Objective: Who are Brutus and Cassius? What is their relationship like?
Do Now: What do you act like/talk like around your best friend? How is your behavior different than when you’re around people you sort of know?
Do Now/Share out, for the friend one, try to really flesh out what distinguishes best friend behavior (examples: honest, calm, humorous, free-spoken, relaxed, fewer boundaries).
(Briefly tell students that Brutus and Cassius are supposedly best friends). Read 1.2.25-84 speaker to speaker, don’t stop for comprehension yet.
In groups, answer the following (looking back at lines 25-84):
Does Cassius trust Brutus? How do you know?
What does Cassius think is wrong with Brutus?
How does Brutus respond? Do you think he’s being honest? Why?
How is their friendship changing?
Share out answers.
In groups of four, students will write a one page mini-play about Brutus and Cassius’ friendship BEFORE the play begins – tell students to be creative and make inferences (educated guesses) about how they became friends, how their relationship might have been different, the kinds of things they did together, etc.
Students will then act-out and film their mini-plays. We will watch them as a class during the next class period.
“Julius Caesar” Lesson Plan #2: Spies!
90 minute period
Objective: In what ways is Cassius persuasive?
Do Now: Read through Cassius’ speech on pages 7 and 8 (Act 1.Scene 2. Lines 136-162). Circle all END punctuatlion marks (. ! ? ; : --) put these on the board
Read through Cassius’ speech aloud going around the room (thought to thought – punctuation mark to punctuation mark)
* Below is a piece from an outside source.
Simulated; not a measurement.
{"formula": "PuCl6", "space_group": "R-3", "property": "orbital make-up of the electronic states", "method": {"name": "r²SCAN+rVV10, with Löwdin's projections of the states", "program": "our DFT code", "known_error": "In our tests on 61 crystals, our DFT code and VASP agreed within 0.05 eV on a centre and 1 point on a share nine times in ten, but another choice of orbitals often changes a share by 10 to 60% of itself, and typically moves a centre by 0.1 eV, or by 0.3 for an early metal's d and 0.7 for a metal's p."}, "notes": ["Our DFT code projects the states on free atoms' orbitals, made orthogonal by Löwdin's method, and our own script averages over energy, so counts and shares are approximate.", "A shell's centre is the mean energy of the middle 80% of its filled states, over all its element's atoms, and its marks are the means around their 10% and 90% points. Its count includes its share of the bonds, so a formally empty shell has one too.", "Energies are from the valence-band top, and states are counted down to −12 eV, or −17 for Pu 6d and Cl 3p. A shell may have gaps between its marks, so its centre is a mean and needn't be a level. Weight in a distant band can pull a mark far out, and the centre too.", "In reality the 5f states of Pu are much changed by spin–orbit coupling and by correlation, which are left out, so their figures are only a rough guide.", "The shares of the highest filled and the lowest empty state are means over any states that are degenerate with them. Those within 0.3 eV can differ, since a flatter band nearby can outweigh that state.", "The rest of the states lies in shells that aren't named, such as most elements' outer s, or in no orbital, as between the atoms. Most metals' empty p shells aren't projected on, so their neighbours' counts and shares take in part of that weight.", "The d shell of Pu is wide enough to take in part of the neighbours' states, so its weight in the filled states can be too high.", "The remaining notes are on the crystal's structure and ground state.", "A partly filled 5f shell has several states in r²SCAN, and a calculation can end in one that is up to 0.1 eV per atom above the lowest, with another gap and another ranking of the magnetic orders.", "r²SCAN puts the filled 5f levels of plutonium too high and the empty ones too low, so the real gap may be much wider than r²SCAN's, as it was by 1.5 to 2 eV in our tests of three dioxides.", "With spin–orbit coupling a gap in r²SCAN+rVV10 is usually too narrow, so it needn't be nearer the real one than the gap without.", "r²SCAN+rVV10 can choose the wrong magnetic order, or give one to a crystal that really has none."], "caution": "The crystal's structure or ground state is in some doubt; see the notes after the results.", "structure": {"cell": {"a": 6.248, "c": 17.337}, "sites": [["Pu", "3a", 0, 0, 0], ["Cl", "18f", -0.0047, 0.3163, 0.9175]], "relaxed_in": "r²SCAN+rVV10", "starting_structure": "a calculated one, made by putting other elements into a structure from the Materials Project or the Crystallography Open Database and relaxing it with the learned potential PET-OMat"}, "values": {"filled_shells": {"Pu 6d": {"electrons_per_atom": 2.6, "centre_eV": null, "lower_mark_eV": null, "upper_mark_eV": -1.9}, "Pu 5f": {"electrons_per_atom": 4.9, "centre_eV": -1.56, "lower_mark_eV": -2.3, "upper_mark_eV": -0.5}, "Cl 3p": {"electrons_per_atom": 5.1, "centre_eV": -1.74, "lower_mark_eV": -3.1, "upper_mark_eV": -0.6}}, "shares_within_0.3_eV_of_the_valence_band_top_percent": {"Cl 3p": 61, "Pu 5f": 38, "the rest": 1}, "shares_within_0.3_eV_of_the_conduction_band_bottom_percent": {"Pu 5f": 65, "Cl 3p": 33, "the rest": 2}, "shares_of_the_highest_filled_state_percent": {"Cl 3p": 62, "Pu 5f": 37, "the rest": 1}, "shares_of_the_lowest_empty_state_percent": {"Pu 5f": 79, "Cl 3p": 19, "the rest": 1}, "other_spins_edge_below_the_valence_band_top_eV": 0.49, "other_spins_edge_above_the_conduction_band_bottom_eV": 0.95, "top_and_bottom_have_opposite_spins": false}, "ground_state": {"method": "r²SCAN+rVV10", "program": "our DFT code", "energy_above_hull_meV_per_atom": 157, "magnetic_order": "ferromagnetic", "kind_of_order_is_decided_in_this_method": false}, "notes_on_the_results": {"notes": ["Part of Pu 6d lies far down, among the s bands, which pull its lower mark down to −14.2 eV, and can pull its centre too, which comes out at −5.61 eV, so neither is given as a value.", "The remaining notes are on the crystal's structure and ground state.", "The ground state's moments on plutonium are the spins alone, without the orbital moments that spin–orbit coupling brings. The real moments on plutonium, and their order, may be quite different, or they may vanish.", "The magnetic order is undecided, since the lowest states are too close to rank with confidence.", "The gap depends on the order: in r²SCAN+rVV10 and on the same k-points, another state, with opposed spins and no net moment, has a gap that is 0.08 eV wider."]}, "run_times": {"this_property": ["Our DFT code, r²SCAN+rVV10 single point with density of states (7 atoms, 6×6×6 k-mesh, 11×11×11 k-mesh for the density of states, spin-polarised): 37 s on 16 vCPUs (Intel Xeon)."]}}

Read through the speech again going around the circle, remind kids to pay attention, know who they go after, pick up quickly and don’t stop at the end of a line, just at end punctuation!!!
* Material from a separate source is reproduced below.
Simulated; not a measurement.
{"formula": "LaPtH5", "space_group": "C2/c", "property": "optical response and colour of a metal", "method": {"name": "r²SCAN", "program": "dft", "known_error": "In our tests on 21 metals, its reflectance near 633 nm missed the measured one by 4 percentage points in the median, but by 19 to 28 in copper, TiN and AuAl₂, and in an earlier test by 38 in VN."}, "notes": ["The spectrum is that of independent particles, without local fields or spin–orbit coupling. The free electrons' damping isn't calculated, but taken as 0.1 eV. The transitions between bands are smeared by 0.1 eV, and their lifetimes, which would smooth peaks and dips, are left out.", "A reflectance is a flat surface's at normal incidence, and the colour is that of its mirror reflection in daylight. They and ε are means over polarisations. The film is free-standing and has that mean ε, and the sunlight is AM1.5G. The sphere is far smaller than the wavelength, and a value for a range is a mean over photon energy. The dip is the lowest clear local minimum from 390 to 750 nm, and its place is only rough.", "r²SCAN misplaces the f levels of La, so the transitions from or to them are unreliable.", "The lowest plasmon is taken as the first energy at which ε₁ rises through zero with an ε₂ under 2, or under 5 if that zero is sharp. The strongest peak of energy loss can lie far higher. Over 8 eV ε₁ often grazes zero, so the plasmon can be many eV wide, and another zero could have counted. Its energy hasn't been tested against measurement."], "values": {"unscreened_plasma_energy_of_free_electrons_eV": 1.59, "least_unscreened_plasma_energy_over_polarisations_eV": 1.17, "polarisation_of_plasmon_and_onset": "in the direction in which the crystal conducts best", "lowest_plasmon_eV": 9.51, "interband_onset_eV": null, "reflectance_percent": {"450 nm": 22, "550 nm": 26, "633 nm": 27, "650 nm": 27}, "permittivity_at_633_nm": {"ε1": 5.8, "ε2": 4.7}, "dip_in_reflectance": {"wavelength_nm": 410, "reflectance_percent": 20}, "interband_ε2": {"0.5 eV": 8.5, "0.75 eV": 6.1, "1 eV": 4.9, "1.25 eV": 5.0, "1.5 eV": 4.8, "2 eV": 4.7, "3 eV": 2.6, "5 eV": 6.5}, "colour_CIELAB": {"L*": 58, "a*": -1, "b*": 5, "C*": 6}, "sunlight_absorbed_by_an_opaque_piece_percent": 72, "daylight_through_a_10_nm_film_percent": 61, "width_of_hyperbolic_range_eV": 0.0, "absorption_of_a_small_sphere_in_water_um2_per_um3": {"400 to 700 nm": 13, "700 to 1350 nm": 5.4}, "mean_interband_ε2_from_800_to_2500_nm": 5.6}, "structure": {"cell": {"a": 8.203, "b": 4.73, "c": 8.193, "beta": 111.32}, "sites": [["La", "4c", 0.25, 0.25, 0], ["Pt", "4e", 0, 0.2513, 0.25], ["H", "4e", 0, 0.6258, 0.25], ["H", "8f", 0.0477, 0.2306, 0.4624], ["H", "8f", 0.2121, 0.2284, 0.2974]], "relaxed_in": "r²SCAN", "starting_structure": "a guess, made by putting other elements into another crystal's structure, and relaxing or resizing it with learned potentials"}, "ground_state": {"method": "r²SCAN", "program": "dft", "energy_above_hull_meV_per_atom": 0, "magnetic_order": "none"}, "notes_on_the_results": {"notes": ["The free electrons' plasma energy is 1.59 eV (2.1 along b, 1.4 at 52° from a and 1.2 at 30° from c). The plasmon is given for light polarised in the direction in which the crystal conducts best. That polarisation's ε₁ first rises through zero at 0.89 eV, but with an ε₂ of 14 that is too damped to count as a plasmon. The lowest zero that is sharp, or has little loss, is the plasmon at 9.51 eV.", "Up to 8 eV, the mean ε₂ of the transitions between bands has local peaks of 6.6 at 4.9 eV and 6.7 at 6.4 eV. For light polarised in the direction in which the crystal conducts best, the ε₂ of the transitions between bands is already over 1 at 0.3 eV, the lowest energy that is looked at, so no onset is given. A clear window, in which it stays under 1 just above the plasmon, is looked for only where the plasmon lies under 5 eV.", "At 633 nm, depending on the polarisation, the reflectance runs from 23 to 32%, a contrast of 9 points.", "Between 0.5 and 5 eV, a small sphere of it in water absorbs with its most prominent peak at 2.68 eV, where its cross-section for each volume is 16 μm² per μm³ and ε is 0.89 + 5.0i for the polarisation that absorbs most. By 5 eV that cross-section has risen further, to 32. The sphere's plasmon needs ε₁ near −3.5 and a small ε₂.", "From 0.39 eV to 0.88 eV, ε₁ is negative for one polarisation and positive for another. But to count as hyperbolic it has to be larger in size than ε₂ in both, and no such range is 0.05 eV wide. Within that stretch it comes nearest at 0.41 eV, where ε is −1.3 + 3.3i at 50° from a and 1.1 + 2.2i at 29° from c."]}, "run_times": {"this_property": ["r²SCAN single point with independent-particle optics (14 atoms, 405 k-points, 119 bands, k·p interpolation between the k-points): 38 s on 16 vCPUs (Intel Xeon)."]}}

In groups: 2 minutes: Identify ALL rhetorical questions in the speech (underline them).
Share out, assign each group ONE of the rhetorical questions. With the assigned rhetorical question, answer the following:
What is he literally asking?
Why is he asking this question?
How does this make his speech more persuasive?
Watch BBC Shakespeare: Julius Caesar (on Amazon) 7:45-24:00.
As students watch, they should pretend they are a secret spy hired by Julius Caesar to listen in on the conversation. They should think about what they would report back to Caesar about the conversation.
Stop every once and a while to be sure kids get that Cassius is trying to persuade Brutus to help “ruin” Caesar and Brutus is very unsure.
This lesson plan uses the following film adaptation of “Julius Caesar,” which is unfortunately not available on Youtube, but it is very inexpensive on Amazon (it’s free if you are a Prime member):
“Julius Caesar” Lesson Plan #3: Prodigies/Animation
Objective: What are the prodigies? How do they help us understand the play?
Do Now: In groups, read Act I, Scene 3, lines 1-39 (when Cicero exits) and figure out what Casca saw in his dream. Together, in your groups, plan how to act out his dream (not the whole scene). Practice at least five times before performing.
Do Now/Share Out (each group performs).
Discussion: What do we think were the most effective ways of acting out his dream? How do we visualize his dream? How would we represent it through drawing?
We watch the first portion of the BBC version of “Julius Caesar,” just to get an idea of how the tone and mood of the text can be represented through animation. (http://www.youtube.com/watch?v=VoWknaC082w)
Students have the rest of the period to create their own artistic interpretation of Casca’s dream.
“Julius Caesar” Lesson Plan #4: Marc Antony’s Funeral Oration
90 minute period
Objective: Is Marc Antony’s funeral oration effective? How and why?
Do Now: 1. Re-read Marc Antony’s funeral oration (Act 3. Scene 2. Lines 72-106).
2. Write down the following definitions: irony - the use of words to convey a meaning that is the opposite of its literal meaning. Rhetoric - (in writing or speech) the undue use of exaggeration or display; bombast.
Read through Marc Antony’s funeral oration aloud going through the room (line by line).
Students will underline where they find examples of Marc Antony using irony. Then, in groups, they will briefly discuss his use of rhetoric.
Students will watch Marlon Brando give Marc Antony’s funeral oration (http://www.youtube.com/watch?v=hb8lzYi-sLw)
Students will watch Youtube clip from “The Cosby Show” of Theo and Cockroach performing their version of Antony’s funeral oration (http://www.youtube.com/watch?v=5-2NmLTdSq8&feature=player_embedded).
If students want, they can watch one of the many clips on Youtube of alternate version of Mark Antony’s funeral oration in order to give them ideas.
In pairs, students will re-write Marc Antony’s funeral oration in their own words.
Each pair will perform their version in front of a camera (teacher will film each group separately in the hall).
As a whole class, we will watch the work of each group.
If time permits, we will discuss what aspects of each speech proved strongest, and most persuasive. How did they correctly mimic the important aspects of Antony’s original speech?